• _TASK GOAL_:
Please answer these questions from the post on Negroponte:
1. To what post was John Negroponte appointed?
2. Who was the U.S. ambassador to Honduras before Negroponte, and which president appointed him?
3. Under Negroponte, how much did yearly military aid to Honduras grow?

• _PAGE TEXT_:
Thursday, March 2, 2006

Honduras - Negroponte - Iraq

It seems silly, I know, to point at the current administration and try and point out the similarities to the past and the ways that they have failed, continuously, to learn from the mistakes of the past. In this situation I point to the decision to appoint Mr. John Negroponte the head of all of our intelligence organizations as the Director of National Intelligence. To begin, such an organization in itself rings a little to close to any centralized intelligence agency that handles all foreign and domestic issues on terror, counter-terror and espionage seen in totalitarian states, but I (as usual) am going to skim over that issue and move onto my points about the man.

Negroponte was the U.S. ambassador to Honduras during the Regan administration. The previous Ambassador, Jack Binns, was appointed by Jimmy Carter and had made innumerable complaints regarding the Human Rights violations that occurred in that nation perpetrated by the Honduran military. Not only did Negroponte deny being told of such violations, or observing them, he was accused by the Honduras Commission on Human Right of human right violations and he oversaw the growth of military aid to Honduras from $4 million to $77.4 million a year. An article published in 1995, went over the various accusations that were thrown towards Negroponte. It states that Mr. Negroponte was informed that; "GOH [Government of Honduras] security forces have begun to resort to extralegal tactics -- disappearances and, apparently, physical eliminations ` to control a perceived subversive threat," and that “a Honduran army intelligence unit, trained by the CIA, was stalking, kidnapping, torturing and killing suspected subversives.” A long list of abuses was apparently shown to Mr. Negroponte, and he apparently ignored by the ambassador and to order a cover up; ”Rick Chidester, then a junior political officer in the U.S. Embassy in Tegucigalpa, told The Sun that he compiled substantial evidence of abuses by the Honduran military in 1982, but was ordered to delete most of it from the annual human rights report prepared for the State Department to deliver to Congress.” Why was this happening? Well, had Congress known of the actual occurrences in Honduras, they would have stopped payment of the aide to Honduras under the Foreign Assistance Act which prohibits military aid to a government engaging, “in a consistent pattern of gross violations of internationally recognized human rights."

• _DATA SECTION_:
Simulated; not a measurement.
{"formula": "Na5SnP3", "space_group": "P2_1/c", "property": "spin–orbit splittings at the band edges", "method": {"name": "r²SCAN with spin–orbit coupling", "program": "dft", "known_error": "In our tests on 11 semiconductors with no atom heavier than tellurium, r²SCAN's split-off energies were typically 5% under the measured ones (in Carrier and Wei, arXiv:cond-mat/0403409), while its gaps are usually too narrow, and its spin splittings have had only one test against measurement (Sakano et al., arXiv:1205.3005)."}, "notes": ["The bands, and so the gap, were made self-consistent with spin–orbit coupling, with no atom moved.", "The crystal has an inversion, which with time reversal keeps every level twofold, so no band's spins are split.", "Coordinates of k are in the reciprocal axes of the conventional cell.", "The remaining notes are on the crystal's structure and ground state.", "The gap in r²SCAN is typically 20 to 30% too narrow, by our tests."], "values": {"r²SCAN_gap_without_the_coupling_eV": 1.54, "r²SCAN_gap_with_the_coupling_eV": 1.53, "valence_top_at": "Γ", "conduction_bottom_at": "near k = (0.33, 0.38, −0.33)", "valence_spin_splitting_meV": 0, "valence_spin_splitting_coefficient_α_eV_Å": 0, "conduction_spin_splitting_meV": 0, "conduction_spin_splitting_coefficient_α_eV_Å": 0}, "structure": {"cell": {"a": 8.275, "b": 7.417, "c": 15.613, "beta": 121.54}, "sites": [["Na", "4e", 0.0037, 0.1611, 0.0817], ["Na", "4e", 0.092, 0.0028, 0.761], ["Na", "4e", 0.2545, 0.5202, 0.0887], ["Na", "4e", 0.3158, 0.6437, 0.7426], ["Na", "4e", 0.41, 0.0383, 0.0883], ["Sn", "4e", 0.3374, 0.1468, 0.4105], ["P", "4e", 0.0604, 0.2334, 0.9175], ["P", "4e", 0.3368, 0.703, 0.9295], ["P", "4e", 0.3597, 0.2441, 0.2633]], "relaxed_in": "r²SCAN", "starting_structure": "a measured one from the Crystallography Open Database"}, "ground_state": {"method": "r²SCAN", "program": "dft", "energy_above_hull_meV_per_atom": 0, "magnetic_order": "none"}, "notes_on_the_results": {"notes": ["Without the coupling, neither edge is a threefold level that lies clear of the other bands, so no split-off energy is given."]}, "run_times": {"this_property": ["r²SCAN+SOC single point with band energies (36 atoms, 18 k-points, with a search for the band edges over many further k-points): 36 s on 16 vCPUs (AMD EPYC)."]}}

• _TASK RESPONSE_:
1. Director of National Intelligence, head of all U.S. intelligence organizations.
2. Jack Binns, appointed by Jimmy Carter.
3. From $4 million to $77.4 million a year.